**Task item**. From the text excerpt about paying for a home with cash, please list the three options for finding the money that are bulleted after "Options include:".

**Text excerpt**.

##########

On the other hand, the cash you tie up in your house won't be as readily available for emergency spending. This could place you in a position of needing to sell or mortgage your home in the event of an emergency, and convincing lenders to extend a mortgage or equity loan could be difficult if you lack a steady income, a situation many retirees face. One way to address this issue is opening a home-equity line of credit after you buy your home to make sure you have emergency funds available. A reverse mortgage can also help in a pinch.

Another issue is whether the amount you save on mortgage interest might be better invested. Buying a house with cash amounts to investing in a bond with an interest rate equivalent to what you would pay with a mortgage. Compare this interest rate with other investment options to evaluate how buying your home with cash affects your long-term savings.

Finding Funds

If you want to pay for your home with cash but don't have a lump sum handy, how do you find the money? Options include:

  • Realtor suggests a few strategies, including investing in a long-term CD, a method that can be combined with CD laddering if you don't want to lock up all your cash.
  • For current home owners, another option is refinancing your existing mortgage into a larger one, known as "cash-out refinancing." Zillow recommends weighing this option against others, such as home equity loans and lines of credit.
  • If you're receiving regular payments from an annuity or structured settlement, you may be able to sell all or a portion of your future payments to a financial services firm and put the money toward your home purchase.

What About Taxes?

##########

**Information shown**.

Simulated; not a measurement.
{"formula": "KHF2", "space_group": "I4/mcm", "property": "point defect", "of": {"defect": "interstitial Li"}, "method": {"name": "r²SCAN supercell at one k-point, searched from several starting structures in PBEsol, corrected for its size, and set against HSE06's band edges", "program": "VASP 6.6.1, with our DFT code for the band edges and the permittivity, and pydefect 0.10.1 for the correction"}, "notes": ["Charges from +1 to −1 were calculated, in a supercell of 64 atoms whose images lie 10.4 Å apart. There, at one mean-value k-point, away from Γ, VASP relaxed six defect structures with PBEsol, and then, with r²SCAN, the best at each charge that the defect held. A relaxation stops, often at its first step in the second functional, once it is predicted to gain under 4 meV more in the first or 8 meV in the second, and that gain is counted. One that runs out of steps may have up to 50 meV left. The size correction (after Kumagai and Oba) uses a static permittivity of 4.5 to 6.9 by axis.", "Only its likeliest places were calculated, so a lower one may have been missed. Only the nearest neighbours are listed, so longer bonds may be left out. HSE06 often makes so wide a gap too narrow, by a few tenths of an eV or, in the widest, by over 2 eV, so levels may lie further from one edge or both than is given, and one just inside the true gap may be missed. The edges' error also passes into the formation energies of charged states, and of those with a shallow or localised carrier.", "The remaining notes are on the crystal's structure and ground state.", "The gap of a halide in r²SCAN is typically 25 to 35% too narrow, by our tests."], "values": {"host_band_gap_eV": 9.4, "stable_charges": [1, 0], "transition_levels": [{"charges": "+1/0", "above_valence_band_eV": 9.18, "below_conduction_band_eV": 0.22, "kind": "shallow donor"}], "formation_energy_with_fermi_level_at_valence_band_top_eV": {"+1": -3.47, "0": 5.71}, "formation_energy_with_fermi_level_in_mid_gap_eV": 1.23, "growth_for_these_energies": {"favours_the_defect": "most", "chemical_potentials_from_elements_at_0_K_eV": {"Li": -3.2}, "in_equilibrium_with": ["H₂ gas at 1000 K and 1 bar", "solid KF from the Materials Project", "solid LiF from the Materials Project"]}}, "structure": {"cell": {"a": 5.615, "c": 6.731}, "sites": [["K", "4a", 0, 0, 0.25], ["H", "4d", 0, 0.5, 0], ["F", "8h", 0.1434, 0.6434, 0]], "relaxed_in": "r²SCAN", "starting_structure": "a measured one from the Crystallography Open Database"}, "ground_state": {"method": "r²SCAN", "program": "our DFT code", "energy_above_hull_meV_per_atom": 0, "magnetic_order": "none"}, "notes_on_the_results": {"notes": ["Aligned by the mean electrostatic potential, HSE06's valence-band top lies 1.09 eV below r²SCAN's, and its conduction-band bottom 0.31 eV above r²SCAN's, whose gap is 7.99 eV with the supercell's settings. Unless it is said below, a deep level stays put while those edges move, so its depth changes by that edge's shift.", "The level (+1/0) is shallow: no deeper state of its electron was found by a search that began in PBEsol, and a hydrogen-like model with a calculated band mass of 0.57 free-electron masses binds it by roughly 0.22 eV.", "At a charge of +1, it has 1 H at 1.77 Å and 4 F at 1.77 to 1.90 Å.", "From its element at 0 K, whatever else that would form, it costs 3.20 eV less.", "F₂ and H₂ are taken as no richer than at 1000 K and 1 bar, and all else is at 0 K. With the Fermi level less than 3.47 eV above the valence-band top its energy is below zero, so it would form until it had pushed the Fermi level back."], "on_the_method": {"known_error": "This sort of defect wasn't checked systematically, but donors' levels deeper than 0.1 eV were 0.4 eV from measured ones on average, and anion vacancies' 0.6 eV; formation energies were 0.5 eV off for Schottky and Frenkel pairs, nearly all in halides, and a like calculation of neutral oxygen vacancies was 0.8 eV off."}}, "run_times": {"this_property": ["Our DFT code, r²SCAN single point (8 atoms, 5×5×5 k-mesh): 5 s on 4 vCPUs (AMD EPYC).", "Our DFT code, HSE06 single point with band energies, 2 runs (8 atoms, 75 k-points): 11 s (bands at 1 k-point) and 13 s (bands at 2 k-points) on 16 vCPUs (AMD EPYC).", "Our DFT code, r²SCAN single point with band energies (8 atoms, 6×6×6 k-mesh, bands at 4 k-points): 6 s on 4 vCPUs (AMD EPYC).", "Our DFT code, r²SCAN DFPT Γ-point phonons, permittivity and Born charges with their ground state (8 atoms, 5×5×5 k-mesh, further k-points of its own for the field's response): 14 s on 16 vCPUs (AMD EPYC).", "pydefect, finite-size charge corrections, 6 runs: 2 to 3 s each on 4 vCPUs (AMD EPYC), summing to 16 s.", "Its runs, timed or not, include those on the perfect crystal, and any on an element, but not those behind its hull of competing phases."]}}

##########

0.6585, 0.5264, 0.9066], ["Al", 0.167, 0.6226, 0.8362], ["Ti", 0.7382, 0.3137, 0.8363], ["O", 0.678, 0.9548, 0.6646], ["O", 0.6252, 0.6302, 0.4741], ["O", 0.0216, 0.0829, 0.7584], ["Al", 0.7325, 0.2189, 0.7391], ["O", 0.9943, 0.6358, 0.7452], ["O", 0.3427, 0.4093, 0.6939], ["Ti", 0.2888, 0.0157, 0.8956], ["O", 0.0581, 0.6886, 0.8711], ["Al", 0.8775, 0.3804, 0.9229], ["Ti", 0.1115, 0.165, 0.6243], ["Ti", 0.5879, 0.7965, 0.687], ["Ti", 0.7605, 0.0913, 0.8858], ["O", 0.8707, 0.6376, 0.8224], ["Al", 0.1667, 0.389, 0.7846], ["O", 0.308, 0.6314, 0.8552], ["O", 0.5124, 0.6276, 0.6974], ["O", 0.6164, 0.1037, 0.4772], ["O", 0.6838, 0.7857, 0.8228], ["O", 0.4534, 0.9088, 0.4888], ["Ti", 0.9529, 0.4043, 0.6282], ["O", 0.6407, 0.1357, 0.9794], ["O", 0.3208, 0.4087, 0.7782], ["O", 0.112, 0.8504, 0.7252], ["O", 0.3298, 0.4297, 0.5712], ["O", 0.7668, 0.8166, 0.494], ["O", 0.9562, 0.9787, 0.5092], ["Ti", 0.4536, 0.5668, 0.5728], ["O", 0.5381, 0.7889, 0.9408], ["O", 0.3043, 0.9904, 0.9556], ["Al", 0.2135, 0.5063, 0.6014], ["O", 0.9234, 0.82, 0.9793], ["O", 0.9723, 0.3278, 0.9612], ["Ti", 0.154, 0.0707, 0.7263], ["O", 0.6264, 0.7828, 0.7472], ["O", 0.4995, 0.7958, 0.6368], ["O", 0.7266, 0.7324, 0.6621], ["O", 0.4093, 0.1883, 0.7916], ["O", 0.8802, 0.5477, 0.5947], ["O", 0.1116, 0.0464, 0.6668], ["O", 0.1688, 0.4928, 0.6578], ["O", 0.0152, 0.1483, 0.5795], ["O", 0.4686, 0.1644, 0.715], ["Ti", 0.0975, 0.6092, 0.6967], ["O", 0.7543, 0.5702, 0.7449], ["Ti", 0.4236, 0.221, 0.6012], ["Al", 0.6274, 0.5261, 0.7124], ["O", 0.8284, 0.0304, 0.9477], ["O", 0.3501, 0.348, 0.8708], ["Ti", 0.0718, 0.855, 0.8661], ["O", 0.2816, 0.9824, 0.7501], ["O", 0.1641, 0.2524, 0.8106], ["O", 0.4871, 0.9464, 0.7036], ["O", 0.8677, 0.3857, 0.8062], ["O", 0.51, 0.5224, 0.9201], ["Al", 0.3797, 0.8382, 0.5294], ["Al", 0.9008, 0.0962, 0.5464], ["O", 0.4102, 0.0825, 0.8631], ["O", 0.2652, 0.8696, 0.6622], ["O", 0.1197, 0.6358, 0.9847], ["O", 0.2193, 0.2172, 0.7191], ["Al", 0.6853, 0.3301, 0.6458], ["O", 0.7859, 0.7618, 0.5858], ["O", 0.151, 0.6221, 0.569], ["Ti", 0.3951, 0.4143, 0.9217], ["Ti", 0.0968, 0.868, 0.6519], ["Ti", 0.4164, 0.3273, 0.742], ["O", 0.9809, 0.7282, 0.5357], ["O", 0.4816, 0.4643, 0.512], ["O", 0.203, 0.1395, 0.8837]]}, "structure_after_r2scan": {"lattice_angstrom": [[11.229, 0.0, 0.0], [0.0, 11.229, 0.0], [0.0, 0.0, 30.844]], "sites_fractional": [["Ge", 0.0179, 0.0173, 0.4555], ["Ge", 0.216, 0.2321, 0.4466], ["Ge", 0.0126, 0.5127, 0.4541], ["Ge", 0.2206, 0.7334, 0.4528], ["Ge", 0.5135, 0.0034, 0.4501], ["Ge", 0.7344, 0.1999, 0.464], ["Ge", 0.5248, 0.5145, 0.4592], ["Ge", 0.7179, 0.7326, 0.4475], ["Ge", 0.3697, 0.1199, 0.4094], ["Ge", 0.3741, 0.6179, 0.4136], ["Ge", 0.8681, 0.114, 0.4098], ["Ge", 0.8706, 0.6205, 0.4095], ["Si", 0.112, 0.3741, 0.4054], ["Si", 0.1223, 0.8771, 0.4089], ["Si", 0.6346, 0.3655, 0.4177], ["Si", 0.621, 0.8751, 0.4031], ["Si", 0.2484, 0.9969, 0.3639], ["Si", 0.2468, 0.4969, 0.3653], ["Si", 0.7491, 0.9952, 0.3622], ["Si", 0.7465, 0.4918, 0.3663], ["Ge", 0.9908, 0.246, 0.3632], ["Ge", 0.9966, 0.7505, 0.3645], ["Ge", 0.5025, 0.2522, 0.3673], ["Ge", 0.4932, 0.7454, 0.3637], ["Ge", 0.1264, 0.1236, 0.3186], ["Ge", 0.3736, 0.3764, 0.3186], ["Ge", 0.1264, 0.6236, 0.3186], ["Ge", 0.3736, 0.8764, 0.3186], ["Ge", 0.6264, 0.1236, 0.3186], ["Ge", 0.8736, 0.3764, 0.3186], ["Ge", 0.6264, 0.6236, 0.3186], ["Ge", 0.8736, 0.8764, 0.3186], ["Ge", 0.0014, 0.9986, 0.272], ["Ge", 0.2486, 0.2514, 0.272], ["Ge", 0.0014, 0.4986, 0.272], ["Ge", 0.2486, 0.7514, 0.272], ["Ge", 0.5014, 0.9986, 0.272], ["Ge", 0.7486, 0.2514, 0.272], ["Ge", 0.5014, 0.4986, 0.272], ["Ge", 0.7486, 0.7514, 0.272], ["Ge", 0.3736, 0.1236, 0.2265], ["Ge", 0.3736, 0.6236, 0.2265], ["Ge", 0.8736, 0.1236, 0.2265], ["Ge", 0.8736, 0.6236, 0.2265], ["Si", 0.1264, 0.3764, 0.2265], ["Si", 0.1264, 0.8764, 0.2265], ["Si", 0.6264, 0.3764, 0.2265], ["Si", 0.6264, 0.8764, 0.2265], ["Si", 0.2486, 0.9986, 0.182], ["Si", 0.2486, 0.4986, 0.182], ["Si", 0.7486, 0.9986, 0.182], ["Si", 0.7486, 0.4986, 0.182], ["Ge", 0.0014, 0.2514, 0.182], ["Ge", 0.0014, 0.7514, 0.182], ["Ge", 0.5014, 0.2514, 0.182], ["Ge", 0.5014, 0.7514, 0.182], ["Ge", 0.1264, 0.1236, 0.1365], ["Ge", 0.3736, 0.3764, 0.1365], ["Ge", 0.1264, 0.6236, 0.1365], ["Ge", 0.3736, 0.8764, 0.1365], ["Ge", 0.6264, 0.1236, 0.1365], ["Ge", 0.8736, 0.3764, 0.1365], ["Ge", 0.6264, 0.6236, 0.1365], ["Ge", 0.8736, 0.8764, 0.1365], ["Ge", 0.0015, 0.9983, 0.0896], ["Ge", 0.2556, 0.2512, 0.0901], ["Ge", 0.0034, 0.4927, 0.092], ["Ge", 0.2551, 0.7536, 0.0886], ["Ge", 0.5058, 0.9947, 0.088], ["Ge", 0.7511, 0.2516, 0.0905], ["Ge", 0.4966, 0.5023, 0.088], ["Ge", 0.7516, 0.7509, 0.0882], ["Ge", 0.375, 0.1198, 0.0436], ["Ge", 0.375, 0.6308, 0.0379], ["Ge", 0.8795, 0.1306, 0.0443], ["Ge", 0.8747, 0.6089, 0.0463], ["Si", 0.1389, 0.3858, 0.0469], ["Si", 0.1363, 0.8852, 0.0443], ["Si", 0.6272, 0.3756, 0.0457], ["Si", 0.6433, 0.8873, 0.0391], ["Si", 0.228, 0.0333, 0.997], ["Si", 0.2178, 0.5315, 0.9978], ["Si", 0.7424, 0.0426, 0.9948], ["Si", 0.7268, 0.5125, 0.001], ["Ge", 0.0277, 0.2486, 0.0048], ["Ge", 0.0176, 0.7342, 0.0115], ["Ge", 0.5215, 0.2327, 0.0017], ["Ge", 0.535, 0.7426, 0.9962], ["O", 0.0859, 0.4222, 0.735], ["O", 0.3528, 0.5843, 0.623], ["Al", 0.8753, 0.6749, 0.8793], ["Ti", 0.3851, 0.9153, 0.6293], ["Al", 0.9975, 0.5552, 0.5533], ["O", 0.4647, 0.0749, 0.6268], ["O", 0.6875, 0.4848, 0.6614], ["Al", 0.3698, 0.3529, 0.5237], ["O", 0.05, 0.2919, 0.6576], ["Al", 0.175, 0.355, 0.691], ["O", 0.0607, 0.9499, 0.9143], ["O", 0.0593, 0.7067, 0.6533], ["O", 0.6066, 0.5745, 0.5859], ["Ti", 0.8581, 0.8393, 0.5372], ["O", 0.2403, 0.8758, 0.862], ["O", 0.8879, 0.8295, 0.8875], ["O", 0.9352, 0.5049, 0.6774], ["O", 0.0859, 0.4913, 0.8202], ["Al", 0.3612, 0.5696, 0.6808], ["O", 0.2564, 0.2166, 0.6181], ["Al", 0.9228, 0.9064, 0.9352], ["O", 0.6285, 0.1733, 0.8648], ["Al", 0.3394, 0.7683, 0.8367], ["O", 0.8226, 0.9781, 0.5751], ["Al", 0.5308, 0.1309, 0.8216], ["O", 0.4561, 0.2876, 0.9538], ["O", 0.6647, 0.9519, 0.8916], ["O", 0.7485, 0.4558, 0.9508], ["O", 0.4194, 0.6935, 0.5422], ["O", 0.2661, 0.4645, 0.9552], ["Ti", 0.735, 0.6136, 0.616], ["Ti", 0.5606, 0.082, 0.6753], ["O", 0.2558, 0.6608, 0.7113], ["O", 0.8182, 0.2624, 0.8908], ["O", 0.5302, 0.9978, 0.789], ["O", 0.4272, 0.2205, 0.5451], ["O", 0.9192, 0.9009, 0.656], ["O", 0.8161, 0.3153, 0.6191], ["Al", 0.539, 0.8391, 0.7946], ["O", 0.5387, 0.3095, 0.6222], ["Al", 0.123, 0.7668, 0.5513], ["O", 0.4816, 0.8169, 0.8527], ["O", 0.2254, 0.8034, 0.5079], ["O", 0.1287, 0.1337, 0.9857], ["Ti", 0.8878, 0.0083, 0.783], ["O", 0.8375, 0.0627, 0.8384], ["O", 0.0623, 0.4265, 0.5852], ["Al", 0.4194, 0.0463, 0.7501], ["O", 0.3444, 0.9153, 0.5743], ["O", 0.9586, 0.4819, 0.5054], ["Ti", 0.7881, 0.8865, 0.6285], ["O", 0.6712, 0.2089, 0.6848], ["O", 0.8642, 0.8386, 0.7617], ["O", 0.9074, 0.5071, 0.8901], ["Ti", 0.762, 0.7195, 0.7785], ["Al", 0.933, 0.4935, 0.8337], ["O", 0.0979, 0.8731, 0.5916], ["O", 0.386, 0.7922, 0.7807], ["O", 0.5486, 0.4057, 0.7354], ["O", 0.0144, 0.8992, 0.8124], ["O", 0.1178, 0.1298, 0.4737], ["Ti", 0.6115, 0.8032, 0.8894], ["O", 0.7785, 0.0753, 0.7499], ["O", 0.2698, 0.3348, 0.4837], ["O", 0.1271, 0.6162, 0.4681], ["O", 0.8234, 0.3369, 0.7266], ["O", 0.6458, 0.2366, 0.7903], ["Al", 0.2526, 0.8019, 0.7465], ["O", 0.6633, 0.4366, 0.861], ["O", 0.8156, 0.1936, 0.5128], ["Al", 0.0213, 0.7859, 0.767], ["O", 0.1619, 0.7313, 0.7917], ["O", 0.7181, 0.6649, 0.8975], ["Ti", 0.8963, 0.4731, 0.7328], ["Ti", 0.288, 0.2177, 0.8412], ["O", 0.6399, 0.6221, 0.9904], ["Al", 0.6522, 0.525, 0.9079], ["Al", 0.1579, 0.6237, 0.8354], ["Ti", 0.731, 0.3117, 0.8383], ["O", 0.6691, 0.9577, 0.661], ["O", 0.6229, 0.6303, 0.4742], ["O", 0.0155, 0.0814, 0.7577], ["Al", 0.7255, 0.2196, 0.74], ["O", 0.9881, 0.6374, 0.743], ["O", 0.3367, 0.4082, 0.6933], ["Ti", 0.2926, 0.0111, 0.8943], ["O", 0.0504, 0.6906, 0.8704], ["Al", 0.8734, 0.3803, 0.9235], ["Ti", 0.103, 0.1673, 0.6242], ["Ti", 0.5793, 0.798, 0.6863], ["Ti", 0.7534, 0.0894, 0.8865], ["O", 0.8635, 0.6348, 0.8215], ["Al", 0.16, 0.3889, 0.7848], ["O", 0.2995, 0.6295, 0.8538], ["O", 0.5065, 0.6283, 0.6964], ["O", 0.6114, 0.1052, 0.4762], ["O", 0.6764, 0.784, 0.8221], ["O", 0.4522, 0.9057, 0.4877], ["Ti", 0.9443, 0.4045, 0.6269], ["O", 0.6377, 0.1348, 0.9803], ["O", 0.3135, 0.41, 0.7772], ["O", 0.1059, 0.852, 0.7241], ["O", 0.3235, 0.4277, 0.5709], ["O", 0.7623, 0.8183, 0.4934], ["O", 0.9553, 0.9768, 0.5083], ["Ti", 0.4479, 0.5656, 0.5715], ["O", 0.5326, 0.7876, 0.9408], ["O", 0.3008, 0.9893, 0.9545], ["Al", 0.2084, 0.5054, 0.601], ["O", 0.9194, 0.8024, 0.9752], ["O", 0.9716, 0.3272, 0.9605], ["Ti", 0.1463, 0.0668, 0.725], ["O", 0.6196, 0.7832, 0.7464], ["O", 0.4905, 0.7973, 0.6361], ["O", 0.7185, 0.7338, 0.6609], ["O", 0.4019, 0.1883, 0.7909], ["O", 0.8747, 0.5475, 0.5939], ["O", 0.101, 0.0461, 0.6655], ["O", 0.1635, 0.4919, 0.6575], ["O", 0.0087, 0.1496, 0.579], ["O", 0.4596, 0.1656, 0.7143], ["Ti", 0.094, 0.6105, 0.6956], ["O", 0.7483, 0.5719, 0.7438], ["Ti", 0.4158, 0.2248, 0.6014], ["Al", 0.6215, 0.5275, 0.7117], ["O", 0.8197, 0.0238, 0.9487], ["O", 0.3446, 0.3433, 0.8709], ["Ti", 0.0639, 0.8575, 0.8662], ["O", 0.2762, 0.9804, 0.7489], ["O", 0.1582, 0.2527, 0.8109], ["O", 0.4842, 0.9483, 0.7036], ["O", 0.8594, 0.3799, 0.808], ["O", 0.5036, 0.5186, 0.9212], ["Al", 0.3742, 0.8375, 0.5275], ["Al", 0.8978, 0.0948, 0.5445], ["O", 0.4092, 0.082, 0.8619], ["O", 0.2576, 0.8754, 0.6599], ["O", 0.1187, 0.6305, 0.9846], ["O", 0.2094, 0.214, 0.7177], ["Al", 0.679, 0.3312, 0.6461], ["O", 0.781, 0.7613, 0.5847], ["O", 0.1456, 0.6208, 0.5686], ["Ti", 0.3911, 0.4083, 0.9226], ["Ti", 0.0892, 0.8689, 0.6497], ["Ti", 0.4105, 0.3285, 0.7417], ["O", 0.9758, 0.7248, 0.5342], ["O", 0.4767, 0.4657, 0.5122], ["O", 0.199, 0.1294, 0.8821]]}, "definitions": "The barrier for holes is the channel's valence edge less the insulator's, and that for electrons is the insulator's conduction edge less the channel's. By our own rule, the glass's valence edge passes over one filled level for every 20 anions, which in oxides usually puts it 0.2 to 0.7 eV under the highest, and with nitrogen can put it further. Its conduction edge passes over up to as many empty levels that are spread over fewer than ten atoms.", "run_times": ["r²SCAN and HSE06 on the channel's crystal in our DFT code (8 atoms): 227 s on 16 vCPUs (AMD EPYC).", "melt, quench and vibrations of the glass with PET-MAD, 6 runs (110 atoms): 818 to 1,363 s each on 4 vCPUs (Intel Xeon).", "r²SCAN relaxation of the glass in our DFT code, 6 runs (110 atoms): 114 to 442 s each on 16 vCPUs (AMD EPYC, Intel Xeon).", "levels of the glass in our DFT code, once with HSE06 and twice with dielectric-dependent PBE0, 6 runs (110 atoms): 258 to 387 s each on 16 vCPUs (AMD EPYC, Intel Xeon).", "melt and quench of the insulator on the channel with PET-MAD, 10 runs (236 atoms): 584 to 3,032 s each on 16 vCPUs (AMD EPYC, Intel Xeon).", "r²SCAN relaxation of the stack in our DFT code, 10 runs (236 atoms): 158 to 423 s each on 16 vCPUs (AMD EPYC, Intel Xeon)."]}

##########

**Written response**.
- Investing in a long-term CD, which can be combined with CD laddering if you don't want to lock up all your cash
- For current home owners, refinancing the existing mortgage into a larger one ("cash-out refinancing")
- If you receive regular payments from an annuity or structured settlement, possibly selling all or a portion of the future payments to a financial services firm and putting the money toward the home purchase